First of all, I hope that all of you can enjoy the beginning of spring wherever you are. Admittedly, in Finland, where I have just been and had good discussions with our partners there in the Hautalampi project, it was still bitterly cold. But back in Berlin, people are sitting in the streets with beer or coffee. Spirits and joie de vivre are back!
Wake up call The EU has finally understood what is at stake: Nothing less than its future viability. So the Union has produced a Critical Raw Materials Act that will set quotas for domestic production of minerals and lower regulatory barriers for miners. 34 commodities are listed as critical. I totally agree with Siyamend Al Barazi, an expert at Germany’s raw materials agency Dera whom I met some months ago: “We need to start thinking in complete value chains again, and that means processing as well as mining.” It is an approach, he said, that underpins the US Inflation Reduction Act, which lavishes billions of dollars in subsidies on green technologies. The message is heard. But where is the action? European countries are very cautious when it comes to modern and sustainable mining. In Germany, for instance, the “Käfersteige” mine on the fringes of the Black Forest could be a new beginning as Germany seeks to reduce its dependence on imported critical minerals by extracting more of them itself. Käfersteige mine is reported to contain about 2 million tons of raw fluorspar meeting 40 per cent of Germany’s demand and 13 per cent of the EU’s. There are some more projects in Germany, all of them far from being realized. All in all it is too little and too slow. Other European countries are more open when it comes to new mining activities. Berlin, please take a look to Finland, Spain, or Poland!
Three options for future REE-supply Some have already woken up, for example Hildegard Bentele. The German MEP and member of the EU Industry Committee knows very well what the EU should do, I was able to find out in a conversation with her. In principle, there are only three options, she says.
The first would be for the industry to take care of its own raw material procurement through backward integration - in other words, to take on the task of developing and operating mines themselves and thus securing supplies.
The second option would be a joint industry initiative. Companies interested in sourcing raw materials from new supply countries to be developed jointly establish a company to take care of the development of mining projects, put capital into it and commit to long-term offtake.
And finally, as a third option, the public sector could act as initiator or investor in a European raw materials company. There are already plans to provide funds for raw material projects within the framework of an EU "sovereignty fund".
Chapeau! Mrs. Bentele, we need more of such open-minded politicians both in Brussels and in the governments of the EU member states.

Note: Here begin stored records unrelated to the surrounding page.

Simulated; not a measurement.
{"formula": "K2ReCl4F2", "space_group": "I4/mmm", "property": "relaxed structure and formation energy", "method": {"name": "r²SCAN+rVV10", "program": "dft"}, "notes": ["A learned potential took the relaxation's first steps, and DFT finished it. No distortion of lower symmetry was looked for, except any that an order of spins or orbitals brings, so the crystal may be unstable against one.", "The values with spin–orbit coupling rest on a further run, with no atom moved and the spins started along c. All the others leave it out.", "The hull is built from a list of measured and predicted phases of these elements, in the same method. Most of those were relaxed by a learned potential and then loosely by DFT, which in a few left the potential's cell as it was.", "In our tests the cohesive energies of 22 transition metals missed by 0.4 eV per atom on average, and a compound carries its elements' errors in proportion.", "The formation energy is relative to bcc K, hcp Re, Cl₂ molecules and F₂ molecules.", "Our list of phases has no other structure of this formula, so none was compared.", "Its gap is called direct or indirect in the zone of the magnetic cell, which is twice as large as the crystal's primitive cell and folds its bands.", "Without a U, the gap in r²SCAN+rVV10 of a compound with moments on an open d shell can be several times too narrow.", "The magnetic orders were compared without spin–orbit coupling, which is strong on Re, and can change which is lowest.", "r²SCAN+rVV10 can choose the wrong magnetic order, or give one to a crystal that really has none."], "structure": {"cell": {"a": 6.816, "c": 8.786}, "sites": [["K", "4d", 0, 0.5, 0.25], ["Re", "2a", 0, 0, 0], ["Cl", "8h", 0.2452, 0.2452, 0], ["F", "4e", 0, 0, 0.2217]], "relaxed_in": "r²SCAN+rVV10", "before_relaxation": {"source": "a calculated one, made by putting other elements into a structure from the Materials Project or the Crystallography Open Database and relaxing it with the learned potential PET-OMat", "space_group": "I4/mmm", "cell": {"a": 7.141, "c": 8.893}, "sites": [["K", "4d", 0, 0.5, 0.25], ["Re", "2a", 0, 0, 0], ["Cl", "8h", 0.236, 0.236, 0], ["F", "4e", 0, 0, 0.2216]]}}, "values": {"formation_energy_eV_per_atom": -1.987, "energy_above_hull_meV_per_atom": 36, "cohesive_energy_eV_per_atom": 3.86, "band_gap_eV": 1.58, "gap_is_direct": false, "least_direct_gap_eV": 1.62, "density_g_per_cm3": 3.61, "volume_Å3_per_atom": 22.68, "magnetic_order": "antiferromagnetic", "kind_of_order_is_decided_in_this_method": true, "net_moment_μB_per_formula_unit": 0.0, "formation_energy_with_spin_orbit_eV_per_atom": -1.98, "band_gap_with_spin_orbit_eV": 1.48, "dimensions_of_bonding": 3, "is_polar": false, "nearest_neighbours_Å": {"Re–F": 1.95, "Re–Cl": 2.36, "K–Cl": 3.26}, "neighbours": {"K": "8 Cl at 3.26 Å and 4 F at 3.42 Å [KCl₈F₄ cuboctahedron]", "Re": "2 F at 1.95 Å (180° apart) and 4 Cl at 2.36 Å [ReF₂Cl₄ octahedron]", "Cl": "1 Re at 2.36 Å and 4 K at 3.26 Å", "F": "1 Re at 1.95 Å and 4 K at 3.42 Å"}, "lowest_mixture_of_other_formulas": [{"formula": "K2ReCl6", "space_group": "Fm-3m", "share_of_atoms": 0.667, "formation_energy_eV_per_atom": -1.634, "structure_is_from": "the Materials Project"}, {"formula": "K2ReF6", "space_group": "P-3m1", "share_of_atoms": 0.333, "formation_energy_eV_per_atom": -2.801, "structure_is_from": "the Materials Project"}], "energy_above_that_mixture_meV_per_atom": 36}, "notes_on_the_results": {"on_the_method": {"known_error": "On compounds with a large volume per atom in our tests, it missed measured formation enthalpies by 0.06 eV per atom and volumes by 1.7% on average. Its competing phases and elements may have used any of our builds. Put on one zero, their energies agreed within 0.13 meV per atom in nine of ten, but about one magnetic run in fifty ended in another state."}}, "run_times": {"relaxation_and_ground_state": ["r²SCAN+rVV10 single point, 7 runs: from 4 s (9 atoms, 75 k-points, spin-polarised, light settings) to 19 s (18 atoms, 32 k-points, spin-polarised, light settings) on 4 vCPUs, summing to 54 s.", "r²SCAN+rVV10 single point, 2 runs (18 atoms, spin-polarised): 8 s (32 k-points, light settings) and 13 s (96 k-points) on 16 vCPUs (Intel Xeon).", "r²SCAN+rVV10 relaxation (9 atoms, 75 k-points, spin-polarised, 7 steps): 11 s on 16 vCPUs (Intel Xeon).", "r²SCAN+rVV10 single point with band energies, 3 runs (18 atoms, spin-polarised): from 9 s (16 k-points, bands at 12 k-points) to 26 s (96 k-points, bands at 55 k-points) on 16 vCPUs (Intel Xeon), summing to 51 s.", "r²SCAN+rVV10+SOC single point with band energies (18 atoms, 16 k-points, bands at 12 k-points): 14 s on 16 vCPUs (AMD EPYC).", "Together these used 29 vCPU-minutes."]}}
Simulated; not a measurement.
{"formula": "CsEu(CO3)2", "space_group": "C2/c", "property": "relaxed structure and formation energy", "method": {"name": "r²SCAN", "program": "dft", "known_error": "On oxides and halides in our tests, it missed measured formation enthalpies by 0.07 eV per atom and volumes by 1% on average. Its competing phases and elements may have used any of our builds. Put on one zero, their energies agreed within 0.13 meV per atom in nine of ten, but about one magnetic run in fifty ended in another state."}, "notes": ["A learned potential took the relaxation's first steps, and DFT finished it. No distortion of lower symmetry was looked for, except any that an order of spins or orbitals brings, so the crystal may be unstable against one.", "The hull is built from a list of measured and predicted phases of these elements, in the same method. Most of those were relaxed by a learned potential and then loosely by DFT, which in a few left the potential's cell as it was.", "A label such as O1 counts that element's sites, in the structure's order.", "Our list of phases has no other structure of this formula, so none was compared.", "r²SCAN puts Eu's filled 4f levels too high, which narrows the gap of a compound of divalent Eu or closes it, and its volume can be 5% too small. It also binds trivalent Eu too weakly, by about 0.6 eV for each Eu atom beyond its usual error, in our test against measurement.", "Beside the open 4f shell of trivalent Ce, Eu or Yb, the gap in r²SCAN usually opens at the 4f levels, and was 4 to 8 times too narrow in our tests on five oxides.", "r²SCAN can choose the wrong magnetic order, or give one to a crystal that really has none."], "caution": "Some of these results are doubtful; see the notes after them.", "structure": {"cell": {"a": 9.147, "b": 9.419, "c": 7.469, "beta": 111.31}, "sites": [["Cs", "4e", 0, 0.098, 0.25], ["Eu", "4e", 0, 0.5978, 0.25], ["C", "8f", 0.2186, 0.3735, 0.2392], ["O", "8f", 0.085, 0.3778, 0.0969], ["O", "8f", 0.177, 0.2187, 0.7492], ["O", "8f", 0.2406, 0.4676, 0.3713]], "relaxed_in": "r²SCAN", "before_relaxation": {"source": "a guess, made by putting other elements into another crystal's structure, and relaxing or resizing it with learned potentials", "space_group": "C2/c", "cell": {"a": 8.989, "b": 9.669, "c": 7.405, "beta": 111.38}, "sites": [["Cs", "4e", 0, 0.1055, 0.25], ["Eu", "4e", 0, 0.5957, 0.25], ["C", "8f", 0.2195, 0.3745, 0.2373], ["O", "8f", 0.0802, 0.3814, 0.0958], ["O", "8f", 0.18, 0.2201, 0.7537], ["O", "8f", 0.2471, 0.4693, 0.3686]]}}, "values": {"formation_energy_eV_per_atom": -2.132, "energy_above_hull_meV_per_atom": 0, "cohesive_energy_eV_per_atom": 5.65, "band_gap_eV": 0.25, "gap_is_direct": false, "least_direct_gap_eV": 0.41, "density_g_per_cm3": 4.49, "volume_Å3_per_atom": 14.99, "magnetic_order": "ferromagnetic", "kind_of_order_is_decided_in_this_method": false, "net_moment_μB_per_formula_unit": 6.0, "dimensions_of_bonding": 3, "is_polar": false, "nearest_neighbours_Å": {"C–O": 1.27, "Eu–O": 2.37, "Cs–O": 3.02}, "neighbours": {"Cs": "10 O at 3.02 to 3.42 Å and 4 C (2 at 3.30 and 2 at 3.31 Å) [2 more O at 3.66 Å]", "Eu": "8 O at 2.37 to 2.62 Å", "C": "3 O (1 at 1.27, 1 at 1.29 and 1 at 1.30 Å) and 2 Cs at 3.30 and 3.31 Å", "O1": "1 C at 1.30 Å, 2 Eu at 2.43 and 2.62 Å and 1 Cs at 3.08 Å", "O2": "1 C at 1.27 Å, 1 Eu at 2.37 Å and 2 Cs at 3.39 and 3.42 Å", "O3": "1 C at 1.29 Å, 1 Eu at 2.39 Å and 2 Cs at 3.02 and 3.09 Å"}, "shortest_distances_of_other_pairs_Å": {"Eu–C": 2.93}, "lowest_mixture_of_other_formulas": [{"formula": "Eu2(CO3)3", "space_group": "C2", "share_of_atoms": 0.7, "formation_energy_eV_per_atom": -2.18, "structure_is_by_analogy": true}, {"formula": "Cs2CO3", "space_group": "P2_1/c", "share_of_atoms": 0.3, "formation_energy_eV_per_atom": -1.882, "structure_is_from": "the Materials Project"}], "energy_above_that_mixture_meV_per_atom": -41}, "notes_on_the_results": {"notes": ["Through its 8 O, Eu shares edges with 2 Eu and 2 C, and corners with 4 C. Through its 3 O, C shares an edge with 1 Eu, and corners with 2 Eu. That count leaves out Cs.", "The formation energy is relative to bcc Cs, distorted bcc Eu (antiferromagnetic in r²SCAN), graphite and O₂ molecules.", "The relaxed crystal is itself among the listed phases, one built by analogy with a form of RbSmC₂O₆.", "Its Eu has a moment of about 6 μB, which marks it as trivalent, or nearly so. The real trivalent ion has no moment in its ground state, since its orbital moment, which is left out here, cancels its spin. r²SCAN also puts its one empty majority-spin 4f level at or just above the Fermi level, which closes any real gap or makes it far too narrow.", "The magnetic order is undecided, since the lowest states are too close to rank with confidence.", "The gap depends on the order: in r²SCAN and on the same k-points, another state, with opposed spins and no net moment, has a gap that is 0.07 eV wider.", "The band gap is indirect, from Γ to the zone-boundary point k = (0, 1, 0). Both edges of the gap belong to the majority spin. The least direct gap within one spin lies at a point near k = (0, 0.67, 0). Here k is in the reciprocal axes of the conventional cell."]}, "run_times": {"relaxation_and_ground_state": ["The learned potential PET-OMat, first guess at the structure, which DFT may not use (20 atoms): 10 s on 4 vCPUs (Intel Xeon).", "r²SCAN single point (20 atoms, 36 k-points, spin-polarised): 22 s on 4 vCPUs (Intel Xeon).", "r²SCAN single point, 17 runs (spin-polarised): from 7 s (20 atoms, 72 k-points, light settings) to 45 s (40 atoms, 72 k-points) on 16 vCPUs, summing to 4.9 min.", "r²SCAN relaxation (20 atoms, 63 k-points, spin-polarised, 8 steps): 42 s on 16 vCPUs (Intel Xeon).", "r²SCAN single point with band energies, 2 runs (20 atoms, 144 k-points, spin-polarised): 18 s (bands at 19 k-points) and 31 s (bands at 114 k-points) on 16 vCPUs (AMD EPYC).", "Together these used 1.7 vCPU-hours."]}}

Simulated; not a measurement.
{"material": "amorphous Sb₃₁Ge₇S₅₀Se₁₂", "nominal_atomic_percent": {"Ge": 7.0, "S": 50.0, "Sb": 31.0, "Se": 12.0}, "how_its_cells_were_made": "A learned potential (a NEP) cooled 6 melts of about 100 atoms (starting temperature 1200 K) at 0.7 K/ps, under 0.3 GPa, and another, PET-MAD, annealed them. VASP, in r²SCAN+rVV10 without spin, then relaxed each glass's atoms and volume at 0 K. The melts were cooled under a load, which was chosen to bring six trial glasses near their measured densities. So fast a quench leaves more disorder than a real glass has, and the composition may really crystallise or unmix.", "cell": "Number 1 of 6. One cell's values scatter about the glass's.", "atoms_in_the_cell": {"Ge": 7, "S": 49, "Sb": 30, "Se": 12}, "structure": {"method": "A learned potential's quench, last relaxed in r²SCAN+rVV10 by our DFT code.", "cubic_cell_side_angstrom": 14.062, "positions_angstrom": {"Ge": [[11.68, 1.06, 6.79], [0.93, 11.58, 0.64], [3.69, 13.29, 1.55], [11.61, 1.44, 0.52], [3.43, 12.01, 9.36], [12.64, 6.61, 3.04], [5.04, 0.8, 10.43]], "S": [[7.49, 9.05, 4.63], [3.71, 5.76, 2.99], [4.02, 4.96, 9.09], [5.64, 13.42, 2.6], [4.16, 0.47, 13.81], [7.93, 4.29, 9.81], [2.94, 13.11, 7.51], [12.86, 10.1, 9.9], [0.02, 11.77, 2.68], [8.48, 4.09, 4.4], [6.7, 1.59, 11.65], [4.07, 7.26, 6.22], [7.79, 0.89, 6.32], [7.01, 11.73, 13.79], [2.31, 3.62, 5.65], [10.53, 6.08, 2.66], [12.95, 7.36, 5.1], [2.22, 0.2, 2.85], [10.87, 0.64, 4.76], [10.57, 13.66, 13.77], [4.47, 10.73, 5.24], [1.28, 4.1, 11.01], [13.91, 1.19, 6.85], [13.92, 4.76, 7.92], [2.64, 4.07, 0.21], [2.76, 7.01, 12.12], [11.77, 5.39, 10.31], [6.83, 12.02, 7.42], [6.26, 6.29, 12.11], [5.22, 12.66, 10.52], [7.58, 9.48, 11.06], [13.47, 6.38, 13.24], [9.31, 6.14, 6.87], [10.84, 3.0, 7.5], [6.02, 3.12, 1.52], [1.1, 7.82, 7.8], [10.21, 2.17, 11.21], [3.07, 1.63, 10.98], [2.01, 8.89, 4.03], [0.63, 13.47, 13.58], [9.88, 7.07, 12.79], [6.46, 7.18, 8.81], [12.96, 2.28, 13.08], [12.88, 1.02, 2.31], [6.98, 8.2, 0.71], [10.93, 13.43, 7.96], [1.6, 12.35, 10.59], [0.52, 10.87, 6.38], [8.69, 12.86, 3.04]], "Sb": [[9.66, 8.24, 5.55], [2.21, 6.14, 4.98], [0.83, 1.4, 0.92], [11.41, 5.07, 12.77], [7.48, 10.87, 2.07], [1.83, 6.13, 1.13], [13.16, 9.21, 7.65], [11.23, 13.95, 11.41], [3.9, 3.12, 2.84], [8.29, 1.85, 9.7], [7.94, 6.08, 13.92], [0.56, 6.44, 11.03], [8.97, 10.91, 12.53], [13.91, 3.47, 5.86], [5.04, 13.11, 6.15], [6.35, 9.64, 6.76], [10.66, 3.7, 3.41], [7.47, 1.9, 4.04], [13.72, 9.63, 3.98], [10.98, 11.99, 2.5], [12.55, 3.25, 9.33], [5.83, 8.69, 12.63], [3.57, 4.67, 11.97], [2.86, 2.79, 8.73], [8.93, 7.24, 9.04], [6.43, 0.79, 0.64], [9.33, 13.08, 5.95], [6.31, 4.85, 8.01], [2.63, 9.32, 6.51], [1.01, 10.02, 10.96]], "Se": [[9.73, 2.72, 1.19], [9.12, 12.64, 10.6], [9.85, 9.84, 1.6], [13.76, 10.2, 13.23], [5.25, 1.63, 8.2], [5.24, 2.75, 5.03], [3.23, 11.05, 0.89], [3.87, 9.74, 8.91], [11.54, 10.89, 4.9], [0.04, 4.79, 2.56], [9.23, 9.6, 7.78], [13.17, 8.47, 1.73]]}}, "density": {"method": "The volume that VASP's r²SCAN+rVV10 gave after the learned potential's quench.", "known_error": "It was about 4% under the measured density in 32 chalcogenide glasses and films.", "g_per_cm3": 3.99}, "thermal_conductivity": {"method": "Calculated by the harmonic theory of Allen and Feldman, in r²SCAN+rVV10 without spin, by our plane-wave PAW DFT code. That relaxed the cell's atoms again at its volume, to 0.003 eV/Å, and found its force constants by perturbation theory, at 300 eV and Γ. They were interpolated to 4×4×4 wavevectors, with the long-ranged forces of the Born charges. A mode's diffusivity sums its couplings to the others by the heat flux, and we gave that sum's delta function a Gaussian's standard deviation of 0.49 meV, which is four spacings of the lower half of the modes. The modes have Bose–Einstein statistics, and the structure is frozen at every temperature. Anharmonicity, the long free paths of sound waves, any electrons' heat and a film's interfaces are left out.", "known_error": "It usually reads low, and it failed its check on changes. For about 35 chalcogenide glasses and films at room temperature, it gave a median of about 0.75 of the measured value, and 0.6 to 1.15 for eight in ten. Most bulk selenides read about 0.7, as did Ge₂Sb₂Te₅, the best-measured film, while one laboratory's films and two Te-rich glasses mostly read high. It followed the changes among bulk Ge–Ga–Se glasses, but among like tellurides it did worse than assuming none. Other temperatures are unchecked, and many such glasses soften or crystallise below 600 K.", "at_300_k_w_per_m_k": 0.185, "along_x_y_and_z_at_300_k_w_per_m_k": [0.191, 0.188, 0.175], "by_temperature_w_per_m_k": {"100 K": 0.152, "150 K": 0.169, "200 K": 0.177, "250 K": 0.182, "300 K": 0.185, "400 K": 0.188, "500 K": 0.189, "600 K": 0.19}}, "dielectric_response": {"method": "Perturbation theory in r²SCAN+rVV10 by our DFT code, on one shifted k-point, with the ions' part from the harmonic modes at Γ. One soft mode can dominate that part in a cell.", "known_error": "These weren't checked against measurements, and defect levels in a quenched cell's gap can inflate them. In 99 chalcogenide cells the electronic constant was a median 6% above that of a method in VASP, and the static one 9%. In this cell, the program warned that the k-points may be too few for this response.", "electronic_dielectric_constant": 8.16, "static_dielectric_constant": 19.7, "mean_born_charges_e": {"Ge": 2.7, "S": -1.95, "Sb": 3.21, "Se": -1.66}}, "run_times": ["r²SCAN+rVV10 relaxation, perturbation theory with a field and Allen–Feldman sums in our DFT code (98 atoms): 680 s on 16 vCPUs (AMD EPYC)."]}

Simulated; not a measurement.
{"formula": "Hf2TiNi2Rh2As4", "space_group": "Pm", "property": "relaxed structure and formation energy", "method": {"name": "r²SCAN", "program": "dft", "known_error": "On compounds other than oxides and halides in our tests, it missed measured formation enthalpies by 0.06 eV per atom and volumes by 1.6% on average. Its competing phases and elements may have used any of our builds. Put on one zero, their energies agreed within 0.13 meV per atom in nine of ten, but about one magnetic run in fifty ended in another state."}, "notes": ["A learned potential took the relaxation's first steps, and DFT finished it. No distortion of lower symmetry was looked for, except any that an order of spins or orbitals brings, so the crystal may be unstable against one.", "The values with spin–orbit coupling rest on a further run, with no atom moved. All the others leave it out.", "The hull is built from a list of measured and predicted phases of these elements, in the same method. Most of those were relaxed by a learned potential and then loosely by DFT, which in a few left the potential's cell as it was.", "In our tests the cohesive energies of 22 transition metals missed by 0.4 eV per atom on average, and a compound carries its elements' errors in proportion.", "The states at the Fermi level are averaged over about 0.1 eV.", "A label such as Hf1 counts that element's sites, in the structure's order.", "Our list of phases has no other structure of this formula, so none was compared."], "structure": {"cell": {"a": 6.339, "b": 3.802, "c": 7.333, "beta": 89.87}, "sites": [["Hf", "1a", 0, 0, 0], ["Hf", "1b", 0.074, 0.5, 0.6284], ["Ti", "1a", 0.5188, 0, 0.1371], ["Ni", "1a", 0.916, 0, 0.3691], ["Ni", "1b", 0.1727, 0.5, 0.2585], ["Rh", "1a", 0.3758, 0, 0.7476], ["Rh", "1b", 0.7077, 0.5, 0.8884], ["As", "1a", 0.2982, 0, 0.4213], ["As", "1a", 0.7598, 0, 0.6678], ["As", "1b", 0.3091, 0.5, 0.9569], ["As", "1b", 0.7829, 0.5, 0.2264]], "relaxed_in": "r²SCAN", "before_relaxation": {"source": "a calculated one from the Open Quantum Materials Database", "space_group": "Pm", "cell": {"a": 6.352, "b": 3.822, "c": 7.397, "beta": 90.01}, "sites": [["Hf", "1a", 0, 0, 0], ["Hf", "1b", 0.0775, 0.5, 0.6277], ["Ti", "1a", 0.518, 0, 0.1329], ["Ni", "1a", 0.9169, 0, 0.3691], ["Ni", "1b", 0.1744, 0.5, 0.2578], ["Rh", "1a", 0.3783, 0, 0.7461], ["Rh", "1b", 0.7086, 0.5, 0.8866], ["As", "1a", 0.3037, 0, 0.4205], ["As", "1a", 0.7628, 0, 0.6676], ["As", "1b", 0.3089, 0.5, 0.9554], ["As", "1b", 0.7801, 0.5, 0.2259]]}}, "values": {"formation_energy_eV_per_atom": -0.833, "energy_above_hull_meV_per_atom": 48, "cohesive_energy_eV_per_atom": 5.29, "band_gap_eV": 0.0, "states_at_fermi_level_per_eV_per_atom": 0.59, "unenhanced_sommerfeld_coefficient_mJ_per_K2_per_mol_of_atoms": 1.4, "density_g_per_cm3": 9.66, "volume_Å3_per_atom": 16.07, "magnetic_order": "none", "formation_energy_with_spin_orbit_eV_per_atom": -0.832, "band_gap_with_spin_orbit_eV": 0.0, "states_at_fermi_level_with_spin_orbit_per_eV_per_atom": 0.59, "dimensions_of_bonding": 3, "is_polar": true, "nearest_neighbours_Å": {"Ni–As": 2.33, "Rh–As": 2.44, "Ti–As": 2.51, "Hf–As": 2.75}, "neighbours": {"Hf1": "5 As (2 at 2.75, 2 at 2.87 and 1 at 2.88 Å), 3 Ni (1 at 2.76 and 2 at 2.90 Å), 3 Rh (2 at 2.78 and 1 at 3.01 Å), 2 Ti at 3.21 and 3.44 Å and 2 Hf at 3.35 Å [1 more As at 3.63 Å]", "Hf2": "5 As (2 at 2.77, 2 at 2.82 and 1 at 2.84 Å), 3 Ni (1 at 2.78 and 2 at 2.87 Å), 3 Rh (2 at 2.84 and 1 at 3.00 Å) and 2 Hf at 3.35 Å [1 more As at 3.48 Å]", "Ti": "5 As (1 at 2.51, 2 at 2.62 and 2 at 2.67 Å), 3 Rh (2 at 2.89 and 1 at 3.00 Å), 3 Ni (2 at 3.03 and 1 at 3.04 Å) and 2 Hf at 3.21 and 3.44 Å", "Ni1": "4 As (2 at 2.33, 1 at 2.40 and 1 at 2.45 Å), 2 Ni at 2.63 Å, 3 Hf (1 at 2.76 and 2 at 2.87 Å) and 1 Ti at 3.04 Å [NiAs₄ tetrahedron, angles 105 to 115°]", "Ni2": "4 As (1 at 2.37, 2 at 2.38 and 1 at 2.48 Å), 2 Ni at 2.63 Å, 3 Hf (1 at 2.78 and 2 at 2.90 Å) and 2 Ti at 3.03 Å [NiAs₄ tetrahedron, angles 106 to 112°]", "Rh1": "4 As (1 at 2.44, 2 at 2.48 and 1 at 2.50 Å), 3 Hf (2 at 2.84 and 1 at 3.01 Å), 1 Ti at 3.00 Å and 2 Rh at 3.02 Å", "Rh2": "4 As (3 at 2.52 and 1 at 2.57 Å), 3 Hf (2 at 2.78 and 1 at 3.00 Å), 2 Ti at 2.89 Å and 2 Rh at 3.02 Å", "As1": "3 Ni (2 at 2.38 and 1 at 2.45 Å), 1 Rh at 2.44 Å, 1 Ti at 2.51 Å and 2 Hf at 2.82 Å", "As2": "1 Ni at 2.40 Å, 3 Rh (1 at 2.50 and 2 at 2.52 Å) and 3 Hf (2 at 2.77 and 1 at 2.88 Å)", "As3": "1 Ni at 2.37 Å, 3 Rh (2 at 2.48 and 1 at 2.57 Å), 2 Ti at 2.67 Å and 3 Hf (2 at 2.75 and 1 at 2.84 Å)", "As4": "3 Ni (2 at 2.33 and 1 at 2.48 Å), 1 Rh at 2.52 Å, 2 Ti at 2.62 Å and 2 Hf at 2.87 Å"}, "shortest_distances_of_other_pairs_Å": {"Ti–Ti": 3.8}, "lowest_mixture_of_other_formulas": [{"formula": "HfRhAs", "space_group": "F-43m", "share_of_atoms": 0.468, "formation_energy_eV_per_atom": -1.073, "structure_is_from": "Alexandria"}, {"formula": "Ti3Ni4As4", "space_group": "Pm", "share_of_atoms": 0.333, "formation_energy_eV_per_atom": -0.76, "structure_is_from": "OQMD"}, {"formula": "Hf3Ni7As4", "space_group": "C2/m", "share_of_atoms": 0.121, "formation_energy_eV_per_atom": -0.669, "structure_is_by_analogy": true}, {"formula": "RhAs2", "space_group": "P2_1/c", "share_of_atoms": 0.078, "formation_energy_eV_per_atom": -0.568, "structure_is_from": "the Materials Project"}], "energy_above_that_mixture_meV_per_atom": 48}, "notes_on_the_results": {"notes": ["Through its 5 As, Hf1 shares edges with 4 Hf, 2 Ti, 3 Ni and 3 Rh, and corners with 4 Ti, 3 Ni and 5 Rh. Through its 5 As, Hf2 shares edges with 4 Hf, 3 Ni and 3 Rh, and corners with 4 Ti, 3 Ni and 5 Rh. Through its 5 As, Ti shares edges with 2 Hf, 2 Ti, 3 Ni and 3 Rh, and corners with 8 Hf, 5 Ni and 3 Rh. Through its 4 As, Ni1 shares edges with 3 Hf, 1 Ti and 2 Ni, and corners with 3 Hf, 3 Ti, 2 Ni (Ni–As–Ni 109°) and 6 Rh. Through its 4 As, Ni2 shares edges with 3 Hf, 2 Ti and 2 Ni, and corners with 3 Hf, 2 Ti, 2 Ni (Ni–As–Ni 106°) and 6 Rh. Through its 4 As, Rh1 shares edges with 3 Hf, 1 Ti and 2 Rh, and corners with 5 Hf, 3 Ti, 6 Ni and 2 Rh (Rh–As–Rh 100°). Through its 4 As, Rh2 shares edges with 3 Hf, 2 Ti and 2 Rh, and corners with 5 Hf, 6 Ni and 2 Rh (Rh–As–Rh 98°).", "The formation energy is relative to hcp Hf, ω-Ti (lower in r²SCAN than its usual form), ferromagnetic fcc Ni, fcc Rh and black As (not its usual form).", "No lower state came from starting with parallel or opposed spins."]}, "run_times": {"relaxation_and_ground_state": ["The learned potential PET-OMat, first guess at the structure, which DFT may not use (11 atoms): 6 s on 4 vCPUs (AMD EPYC).", "r²SCAN single point, 4 runs (11 atoms): from 21 s (180 k-points, light settings) to 33 s (48 k-points, spin-polarised) on 4 vCPUs (AMD EPYC), summing to 1.9 min.", "r²SCAN single point, 8 runs: from 15 s (11 atoms, 192 k-points, spin-polarised, light settings) to 50 s (22 atoms, 96 k-points, spin-polarised, light settings) on 16 vCPUs (AMD EPYC), summing to 4.3 min.", "r²SCAN relaxation (11 atoms, 216 k-points, 6 steps): 27 s on 16 vCPUs (AMD EPYC).", "r²SCAN single point with band energies (11 atoms, 240 k-points, bands at 371 k-points): 35 s on 16 vCPUs (AMD EPYC).", "r²SCAN single point with density of states (11 atoms, 96 k-points, 768-point k-mesh for the density of states): 20 s on 16 vCPUs (AMD EPYC).", "r²SCAN+SOC single point with density of states (11 atoms, 96 k-points, 768-point k-mesh for the density of states): 2.4 min on 16 vCPUs (Intel Xeon).", "Together these used 2.3 vCPU-hours."]}}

Take a look on Japan! During the G7 meeting in Karuizawa, Japan, the focus of attention centered on the issue of Russia's war on Ukraine. In the context of such a sensitive, geopolitical agenda, issues such as climate and energy seem to play only a secondary role. But especially because the current situation shows us how dependent we in Europe are on countries like China and Russia, a discussion about securing raw materials was inevitable. To be able to ensure the transition to a net-zero economy, the G7 communiqué also proposed a "five-point plan for critical minerals security." This included the need for long-term supply and demand forecasting, creating responsible supply chains for minerals, developing recycling capabilities, encouraging innovation to develop substitute materials, and preparing for short-term supply disruptions.
We are pleased that this topic is increasingly being discussed in social discourse. The next step will be concrete programs that support and promote local mining. Japan is taking on a role model function here. In the form of a fund, the Ministry of Economy, Trade and Industry will subsidize up to half the costs of mine development and smelting projects of important minerals by Japanese companies. The Land of the Rising Sun is aiming for a sevenfold increase in domestic battery production capacity by 2030. This will not work without a stable supply of raw materials. In Europe, we look ahead to the days after May 15th: Here, prominent representatives of the European Commission and the who's who of the mining industry will meet at Europe's largest raw materials conference. We look forward to an exciting and fruitful discussion – and hope for some decisions that brings us more independency!
Cultivating Community Support: Eurobattery Minerals in local media Last but not least we are very pleased about the local interest and attention for our Swedish project in Fetsjön and Rönnberget. Local paper Västerbottens-Kuriren ran the story: "Mining projects in Dorotea municipality become more profitable with new technology". On the one hand, our efforts to advance the REE project have not gone unnoticed, and furthermore, new technological advances allow us to underline our ambitions as a forward-looking mining company. In cooperation with Uppsala University and AGH University of Science and Technology in Krakow we are testing a new method, that enables us to recover nearly 100% of rare earth elements from minerals.
More exciting news to come in the coming weeks and months. I keep you up to date.